Ever year we manage to produce some crops over the winter. We extend the pepper season by bringing some of the plants indoors (and hopefully keep them going over the winter to fruit again next summer); we grow kale and purple sprouting broccoli; we plant leeks (unless, like last year, a family disaster intervenes); and we grow oca, which is harvested as the days grow shorter and into the early winter. This year, however, I have decided to try to make more effort, so I have also sowed winter lettuce and miners lettuce (Claytonia) seeds to give us fresh salad leaves over the winter, plus we have salsify and root parsley coming along nicely.
However, my big experiment this year is with oriental vegetables. I have recently bought a copy of Joy Larkcom’s Oriental Vegetables: the complete guide for the gardening cook. It’s my perfect book really, not only does it have information about cultivation, it’s also got history of the different vegetables plus recipes. As usual, I decided to buy my seeds from The Real Seed Catalogue, but in this case felt somewhat overwhelmed by the choice, so I plumped for their Oriental Explorer pack. I’m experimenting with different ways of growing these plants, both outdoors and in the greenhouse, and hope to report back as I reap the harvest (or not).
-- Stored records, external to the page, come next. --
Computed values

According to r²SCAN+D3(BJ), a neutral V$_\text{S}$ center in ZrSSe (P2/m, no. 10) (simulation box of 24 atoms) (remark: doubtful: the moment doesn't fit the electron count, so bands are partly filled on this k-mesh) has a total spin magnetic moment of the cell of 1.776 μB and a max. atomic spin moment m$_s$ of 0.199 μB.
According to PBEsol, a (110)-oriented surface of Sc$_4$Te$_4$Se (C2/m, no. 12) (film 15.1 angstroms in thickness) has a DOS near E$_F$ (about ±0.2 eV) of 0.508 states/eV per atom.
According to TASK, VAu (P21/m) has a DOS near E$_F$ (about ±0.2 eV) of 0.718 states/eV per atom and an average band velocity magnitude at E$_F$ of 3.471 10⁵ m/s.
At the SOGGA level, the (11-20) surface of HfTi2C2 (R-3m) (9.4 Å film) shows a DOS near E$_F$ (about ±0.2 eV) of 0.755 states/eV per atom.
According to HSE06, an Al$_\text{Ni}$ center in Zr$_2$Ni$_2$Ag (P4/mbm, no. 127) (substituted fraction x = 1/12) (remark: doubtful: it includes the strain energy of another functional's geometry) has an energy of substitution of 0.37 eV.
According to r²SCAN+rVV10, a (100)-oriented surface of Ti$_2$CuH$_2$ (I4/mmm, no. 139) (film 4.7 angstroms in thickness) has a DOS near E$_F$ (about ±0.2 eV) of 0.763 states/eV per atom.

On Saturday (a glorious sunny day here in west Wales) I cleared the bed that had contained the potatoes and broad beans and planted six different oriental vegetables: Komatsuna Japanese Greens; Mispoona oriental greens for salad or cooking; Tai Sai White Stem Leaf Pak Choi; Sobi Chinese salad cabbage; Yukina oriental leaf greens; and Hot Mustard Greens. I imagine that all of these would make tasty treats for chickens, so the bed is protected with a net cloche. This structure has hoops made from blue water pipe… a classic material in permaculture gardens, as it’s cheap, readily available and remarkably versatile. As well as keeping rampaging chickens out, the cloche should increase the temperature inside a little (it’s a degree or two warmer in our fruit cage in the winter, believe it or not). Of course, we can always convert this into a more traditional cloche by covering it with polythene, but I don’t think that’s going to be necessary.
My next task is to sow some seeds in trays in the greenhouse, so that we will have some completely protected crops too… oh and to settle down and read all of Joy Larkcom’s book (along with the dozens of others that surround me in my office).